Turkey Youth and Sports Minister Suat Kılıç said his country's Olympics candidacy process includes "plans for a 100,000-person temporary stadium to be constructed in the Haydarpaşa neighborhood of İstanbul's Kadıköy district," according to TODAYS ZAMAN. Kılıç stated that "if Turkey's bid is successful the ministry plans to establish a temporary stadium in Haydarpaşa, a neighborhood on the Asian side of İstanbul, which will accommodate 100,000 people." It will be the site of the opening ceremony in which the spectators will be able to see the famous Kız Kulesi (Maiden's Tower), the panorama of the historic peninsula, the center of ancient İstanbul, and the Bosporus at the same time." Kılıç also stated that it "declared a total of 36 sports facilities" in Turkey's application to the IOC. Kılıç said, "Eleven of those declared facilities already exist while 25 of them will newly be established" (TODAYS ZAMAN, 3/26).
TRAFFIC JAM: HÜRRIYET DAILY NEWS reported Istanbul "promises to solve its traffic problem if its bid is successful." Transport Minister Binali Yıldırım said, "The Games Transport Directorate has been established to take responsibility for the operational planning and delivery of Games transport services.

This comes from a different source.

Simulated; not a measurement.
{"formula": "Sr2SnS3F2", "space_group": "Pnma", "property": "relaxed structure and ground state", "method": {"name": "r²SCAN", "program": "ABINIT 10.8.3", "in_general": "The crystal is relaxed with density functional theory in ABINIT, a plane-wave PAW code, using r²SCAN, a meta-GGA functional, with spin. DFT starts from a learned potential's guess (PET-MAD or PET-OMat) where that lies near the starting structure, and from the starting structure too where the guess goes far. A few collinear magnetic orders are tried wherever a moment survives, and the relaxation keeps the starting symmetry unless such an order lowers it. All this is at 0 K, for perfectly ordered crystals, without zero-point energy, spin–orbit coupling, a Hubbard U or long-range dispersion forces. ABINIT's PAW files are the JTH set, which was made with PBE.", "caveats": ["With this program's PAW files, the formation energies of some oxides, nitrides and fluorides lay 0.04 to 0.07 eV per atom from another program's in tests."]}, "values": {"volume_Å3_per_atom": 21.04, "density_g_per_cm3": 4.22, "formation_energy_eV_per_atom": -2.436, "band_gap_eV": 2.5, "least_direct_gap_eV": 2.5, "magnetic_order": "none"}, "structure": {"cell": {"a": 5.965, "b": 18.905, "c": 5.971}, "sites": [["Sr", "8d", 0.2472, 0.0729, -0.0022], ["Sn", "4c", 0.3425, 0.25, 0.5719], ["S", "4c", 0.2511, 0.25, -0.0239], ["S", "8d", 0.2567, 0.6325, -0.0135], ["F", "8d", 0.0007, 0.4997, 0.2522]], "relaxed_in": "r²SCAN", "starting_structure": "a measured one from the Crystallography Open Database", "before_relaxation": {"space_group": "Pnma", "cell": {"a": 5.936, "b": 18.842, "c": 5.949}, "sites": [["Sr", "8d", 0.247, 0.0736, 0.002], ["Sn", "4c", 0.335, 0.25, 0.553], ["S", "4c", 0.245, 0.25, 0.001], ["S", "8d", 0.246, 0.6338, 0.006], ["F", "8d", 0.027, 0.503, 0.232]]}}, "measured": ["Measured at an unlisted temperature: a = 5.936 Å, b = 18.842 Å and c = 5.949 Å (Inorganic Chemistry 45, 917, 2006; COD 4343867). The relaxed volume is 1.2% larger. In the measured cell, the relaxed fractional coordinates put every atom within 0.21 Å of its measured place."], "notes_on_the_results": {"notes": ["Relaxed Sr₂SnS₃F₂: space group Pnma, 32 atoms in the primitive cell, 21.04 Å³ per atom, 4.22 g/cm³", "Neighbours: Sr has 4 F (1 at 2.51, 2 at 2.52 and 1 at 2.53 Å) and 5 S at 3.13 to 3.35 Å [1 more S at 3.88 Å]. Sn has 4 S (2 at 2.36, 1 at 2.45 and 1 at 2.47 Å) [SnS₄, with angles of 99, 103, 109 and 141°]. S1 has 2 Sn at 2.45 and 2.47 Å (96° apart) and 2 Sr at 3.35 Å. S2 has 1 Sn at 2.36 Å and 4 Sr at 3.13 to 3.25 Å. F has 4 Sr (1 at 2.51, 2 at 2.52 and 1 at 2.53 Å). The shortest Sn–Sn distance is 3.66 Å.", "DFT ends in this structure both from the starting structure and from a learned potential's guess.", "Formation energy: −2.436 eV per atom, from fcc Sr (space group Fm-3m, ferromagnetic in r²SCAN, unlike the real metal; the moments lower it by about 8 meV per atom), grey Sn (space group Fd-3m), orthorhombic S₈ (space group Fddd) and F₂ molecules.", "Magnetism: no moments survive from a start with parallel spins.", "Band gap (r²SCAN): 2.50 eV, direct, at Γ."]}, "run_times": {"this_calculation": ["The learned potential PET-MAD, first guess at the structure, which DFT may not use (32 atoms): 13 s on 4 vCPUs (Intel Xeon).", "ABINIT, r²SCAN single point, 3 runs (32 atoms): from 12 min (9 k-points, spin-polarised, light settings) to 20 min (32 k-points) on 16 vCPUs (AMD EPYC), summing to 43 min.", "The learned potential PET-OMat, finite-difference Hessian to precondition DFT's relaxation, 2 runs (32 atoms): 12 to 13 s each on 4 vCPUs (AMD EPYC).", "ABINIT, r²SCAN relaxation, 2 runs (32 atoms, 9 k-points): 18 min (3 steps) and 67 min (10 steps) on 16 vCPUs (AMD EPYC).", "ABINIT, r²SCAN single point with band energies (32 atoms, 16 k-points, bands at 52 k-points): 26 min on 16 vCPUs (AMD EPYC).", "Together these used 41 vCPU-hours."]}}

Our transport projects will leave a tremendous legacy for Istanbul and will be executed, irrespective of whether we are awarded the honor of hosting the 2020 Olympic and Paralympic Games" (HÜRRIYET DAILY NEWS, 3/27)

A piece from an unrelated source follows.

[2.001, 7.075, 6.004], [2.001, 1.415, 6.004], [-2.001, 7.075, 6.004], [0.0, 5.66, 6.004], [-4.002, 5.66, 6.004], [4.002, 5.66, 6.004], [0.0, 0.0, 6.004], [4.004, 4.205, 7.991], [-4.012, 4.221, 7.995], [-0.009, 4.241, 8.021], [-0.005, 9.928, 8.032], [1.98, 2.834, 7.978], [-1.956, 8.497, 8.017], [-1.998, 2.816, 8.016], [1.946, 8.455, 8.057], [3.96, 6.02, 9.517], [-4.041, 5.982, 9.572], [-0.092, 0.225, 9.881], [0.057, 5.571, 10.087], [-6.003, 7.16, 9.982], [-1.933, 7.065, 10.09], [5.901, 7.204, 10.052], [1.948, 7.11, 10.109], [-0.06, 10.362, 12.055], [0.107, 3.803, 12.044], [-1.149, 8.212, 12.097], [3.277, 5.498, 13.343], [-4.732, 3.506, 13.345], [-4.758, 7.3, 13.344], [-1.366, 3.65, 14.071], [-1.284, 7.341, 14.08], [6.644, 5.433, 14.166], [1.379, 3.626, 14.679], [-6.641, 5.382, 14.702], [1.405, 7.333, 14.767], [4.904, 7.346, 14.94], [-3.135, 9.193, 14.971], [-3.13, 5.474, 14.973], [-0.445, 1.723, 15.352], [-0.47, 5.471, 15.431], [-0.487, 9.193, 15.464], [-5.32, 7.326, 15.926], [2.7, 5.448, 15.966], [2.691, 9.226, 15.962], [5.043, 5.442, 16.692], [-2.965, 3.572, 16.696], [-2.962, 7.34, 16.71], [0.354, 3.566, 17.063], [0.353, 11.111, 17.066], [0.346, 7.333, 17.104], [3.061, 7.338, 17.705], [3.046, 3.56, 17.702], [-4.949, 5.447, 17.708], [-1.456, 1.677, 17.911], [-1.471, 9.227, 17.963], [-1.474, 5.451, 17.948], [1.21, 1.679, 18.571], [1.21, 9.235, 18.587], [1.21, 5.444, 18.589], [-3.558, 7.335, 18.99], [-3.543, 3.562, 18.986], [4.469, 5.452, 18.982], [-1.258, 7.337, 19.758], [-1.247, 3.555, 19.748], [6.759, 5.461, 19.754], [2.008, 7.336, 20.137], [2.012, 3.562, 20.136], [-5.992, 5.447, 20.136], [4.706, 7.34, 20.764], [-3.309, 9.231, 20.765], [-3.309, 5.444, 20.766], [0.196, 1.668, 21.04], [0.18, 9.224, 21.035], [0.183, 5.452, 21.035], [-5.134, 7.333, 21.676], [2.862, 9.216, 21.687], [2.872, 5.457, 21.674], [-1.889, 7.344, 22.032], [-1.869, 3.557, 22.031], [6.13, 5.454, 22.039], [0.381, 7.357, 22.855], [0.416, 3.56, 22.84], [-7.592, 5.437, 22.846], [3.671, 7.346, 23.239], [3.653, 3.567, 23.211], [-4.362, 5.42, 23.212], [-1.634, 1.678, 23.844], [-1.669, 9.226, 23.828], [-1.663, 5.454, 23.798], [1.84, 1.601, 24.103], [1.828, 9.213, 24.162], [1.825, 5.524, 24.093]]}}], "notes_on_the_results": {"notes": ["in cells 1 and 2 the two interfaces together are rich in the semiconductor's anions, as the search could choose among a face's endings and add atoms; a real contact with fewer to draw on could have another barrier", "the search could add or remove atoms at the chemical potentials given, as if from a reservoir, and the interface energy includes what that gained; had the two crystals been their only source, with pure elements left over, the same cells would give 1.62 J/m², or less if those elements reacted in turn"]}, "run_times": ["structure search with the learned potential PET-MAD, 2 runs (103 to 185 atoms): 515 to 999 s each on 16 vCPUs (AMD EPYC).", "r²SCAN relaxation in our DFT code, 2 runs (103 to 185 atoms): 55 to 280 s each on 16 vCPUs (AMD EPYC, Intel Xeon).", "r²SCAN single point in our DFT code (103 atoms): 625 s on 16 vCPUs (Intel Xeon).", "r²SCAN single point in our DFT code (185 atoms): 161 s on 60 vCPUs (AMD EPYC)."]}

UK Athletics has been accused of "bulldozing" Olympic and Paralympic athletes into signing a central contract "that would blunt their individual commercial appeal and place them in breach of existing endorsement deals," according to Ashling O'Connor of the LONDON TIMES. Agents "acting for some of the biggest names in British track and field," including Gold Medalists Mo Farah and Jessica Ennis, have expressed concerns that the "performance athlete agreement" for '13-'17 severely limits their clients' freedom to capitalize on their success at the 2012 London Games. Rising stars including Katerina Johnson-Thompson, Perri Shakes-Drayton and Andy Pozzi "have been advised not to sign the contract because it constitutes a restraint of trade." One leading agent said, "I cannot see any athlete signing it in its present form." Others accused UKA "of employing strong-arm tactics by insisting that athletes who failed to sign the four-year contract before the end of this week would be withdrawn from forthcoming warm-weather training camps." The row comes amid a change of sponsorship strategy by UKA, "which is pursuing a multi-brand approach" after the termination of its £50M ($75M) five-year sponsorship deal with Aviva. The main issue is that UKA's new sponsors are unknown, "so it is not clear whether they will conflict with present or future personal endorsement deals." One agent said, "They're asking athletes to sign something blind" (LONDON TIMES, 3/27).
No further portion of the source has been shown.